Once you’ve chosen the costume, practice putting it on your pet so they’ll be comfortable wearing it on the big day, Appelbaum says. Put on a piece of the costume, leave it on for about 20 seconds, then remove it, praise and reward. Then put on another piece and so on until they’re wearing the entire costume. Do this three or four times a day for a few weeks, he says. This way, you’ll be able to train your dog to sport his costume hassle-free!

Shelve the sugar

Keep the candy for the trick-or-treaters out of the reach of your pets. Candy can upset your pet’s stomach and cause diarrhea or vomiting, Zabell says. Chocolate is an especially dangerous Halloween candy. It contains theobromine, which can be poisonous, and even lethal, to pets.

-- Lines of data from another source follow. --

Relaxed structures: In2GaPAs2

In In2GaPAs2, one In atom in 10 (next to 4 As) was replaced by Ti, Zn or Cd. All runs used one cell of 30 atoms, in which the atoms and the lattice relaxed.

In2GaPAs2 (Imm2), relaxed in PBE (VASP):
{"group": "Imm2", "cell": {"a": 4.184, "b": 4.219, "c": 18.065}, "sites": [["As", "2b", 0, 0.5, 0.0727], ["As", "2b", 0, 0.5, 0.7516], ["Ga", "2a", 0, 0, 0.9964], ["In", "2a", 0, 0, 0.3415], ["In", "2a", 0, 0, 0.6632], ["P", "2b", 0, 0.5, 0.4246]]}

Ti substituting for In (next to 4 As) in In2GaPAs2 (Imm2), 1 in 10, spin-polarized, relaxed in PBE (VASP):
30
Lattice="-4.1887 -8.3156 0 8.3752 -4.1566 0 -2.0932 6.2361 9.0576" pbc="T T T"
As 2.088 -8.455 1.343
As -2.095 -8.315 1.328
As 2.1 -4.203 1.331
As -2.101 -4.112 1.331
As 6.286 -4.017 1.343
In 2.07 -6.312 2.955
In -2.166 -6.216 2.951
In 2.165 -2.099 2.951
Ti 6.281 -2.078 2.96
In -2.071 -2.004 2.955
As 4.187 -6.236 4.55
As 4.33 -2.082 4.53
As -0.142 2.083 4.53
As -0.05 -6.245 4.552
As 0.049 -2.07 4.552
In -4.198 -4.154 6.181
In 0 -4.158 6.172
In 4.197 -4.161 6.181
In 0.002 0.006 6.185
In 4.185 -0.006 6.185
P -2.102 -4.166 7.682
P 2.101 -4.149 7.682
P -2.089 -0.005 7.706
P 2.094 0 7.698
P -2.099 4.162 7.706
Ga 2.099 -6.226 8.989
Ga -2.1 -2.089 8.989
Ga 2.089 -2.078 8.992
Ga -2.094 2.079 9.006
Ga 2.099 2.078 8.992

Zn substituting for In (next to 4 As) in In2GaPAs2 (Imm2), 1 in 10, relaxed in PBE (VASP):
30
Lattice="-4.1938 -8.3366 0 8.3647 -4.1568 0 -2.0854 6.2467 8.9439" pbc="T T T"
As -2.101 -8.334 1.316
As -2.106 -4.161 1.313
As 2.097 -4.171 1.313
As 2.081 -8.454 1.374
As 6.274 -4.035 1.374
In 2.079 -6.297 2.892
Zn 6.275 -2.076 2.892
In -2.088 -2.035 2.892
In -2.154 -6.246 2.95
In 2.144 -2.086 2.95
As 4.329 -2.084 4.419
As -0.144 2.089 4.419
As -0.017 -6.258 4.504
As 4.178 -6.244 4.501
As 0.008 -2.074 4.504
In -4.197 -4.207 6.079
In -0.005 -4.166 6.108
In 4.188 -4.125 6.079
In 0 0.046 6.082
In 4.184 -0.042 6.082
P -2.108 -4.173 7.596
P 2.099 -4.159 7.596
P -2.087 -0.006 7.604
P 2.092 0.002 7.596
P -2.093 4.167 7.604
Ga 2.062 -6.239 8.902
Ga -2.071 -2.093 8.902
Ga 2.055 -2.079 8.896
Ga -2.09 2.081 8.882
Ga 2.13 2.084 8.896

Cd substituting for In (next to 4 As) in In2GaPAs2 (Imm2), 1 in 10, spin-polarized, relaxed in PBE (VASP):
30
Lattice="-4.2019 -8.359 0 8.4047 -4.1799 0 -2.1014 6.2694 9.0173" pbc="T T T"
As -2.101 -8.359 1.32
As 2.102 -8.38 1.307
As -2.104 -4.193 1.32
As 2.105 -4.166 1.32
As 6.303 -4.159 1.307
In 2.114 -6.289 2.916
In -2.114 -2.07 2.916
Cd 6.304 -2.09 2.943
In -2.11 -6.276 2.97
In 2.111 -2.083 2.97
As 0.021 -6.272 4.539
As 4.203 -6.27 4.544
As -0.021 -2.087 4.539
As 4.22 -2.085 4.543
As -0.018 2.085 4.543
In -4.18 -4.2 6.147
In 4.18 -4.159 6.147
In 0 -4.18 6.156
In 0.005 0.014 6.153
In 4.197 -0.014 6.153
P -2.111 0.008 7.647
P -2.092 4.172 7.647
P -2.096 -4.171 7.669
P 2.096 -4.189 7.669
P 2.101 0 7.659
Ga -2.101 2.09 8.947
Ga 2.088 -6.288 8.954
Ga -2.088 -2.071 8.954
Ga 2.088 -2.087 8.951
Ga 2.115 2.087 8.951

Toss any candy wrappers and lollipop sticks, as they can be choking hazards and cause intestinal blockage if swallowed.

Pet-proof your home

Like Halloween candy and wrappers, some Halloween decorations can be dangerous to your pet. Keep them safe with these tips:

•  Use caution with candles in pumpkins and around the home.

•  Secure electrical wires away from where pets can chew or become entangled in them.

•  Hang fake spider webs away from your pet so they’re not ingested.

•  Keep your pets from playing with motorized decorations that could injure them.

•  Make sure fog machines use safe chemicals that are not harmful when touched.

With a little preparation and some helpful tools, you and your pet can enjoy all the treats Halloween has to offer without any unexpected tricks.